Creating new variables

When given a data set to analyse, you should always ask yourself whether the variables are the most useful ones to analyse. Sometimes a simple transformation provides a variable whose values are more meaningful or highlight a different aspect of the data. This is most easily illustrated with some examples.

European population

Our first example shows the populations (millions) of all European countries in 2012 and their land areas (thousand km2).

Select Population and Area from the pop-up menu to display these variables on the European map with different colours. These colours represent different aspects of the 'sizes' of the countries and add little to the map. It is more interesting to examine population density, defined by:

Density   =   Population   × 1000
Area

Select Density from the pop-up menu to display its distribution.

African calorie intake

An African example shows the calorie intake (calories per capita per day) of African countries in 2004 and 2009.

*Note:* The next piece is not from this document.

Simulation summary

La2BaO3 (P-3m1) was studied in LDA, where its average DOS within approximately ±0.2 eV of the Fermi level equals 0.368 states/eV per atom.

Select 2004 cals and 2009 cals from the pop-up menu. The maps highlight are effective at highlighting the parts of Africa with worst nutrition. However these two maps do not show well the changes in nutrition between 2004 and 2009. The percentage change in calorie intake can be defined by:

%Increase   =   100  ×   2009 calories − 2004 calories
2004 calories

Select %Increase from the pop-up menu to see which regions of Africa had increases or decreases in their calorie intake.

Other examples

The Gross Domestic Product (GDP) of countries is often reported. It is usually more meaningful to divide by the population size to obtain the GDP per capita.

When the values of imports or exports are reported over a series of years, it is usual to take account of inflation by dividing by a price index (e.g. the consumer price index).

Always think carefully about the variables you have been given. Are they accurate? Are there other variables that would be more informative?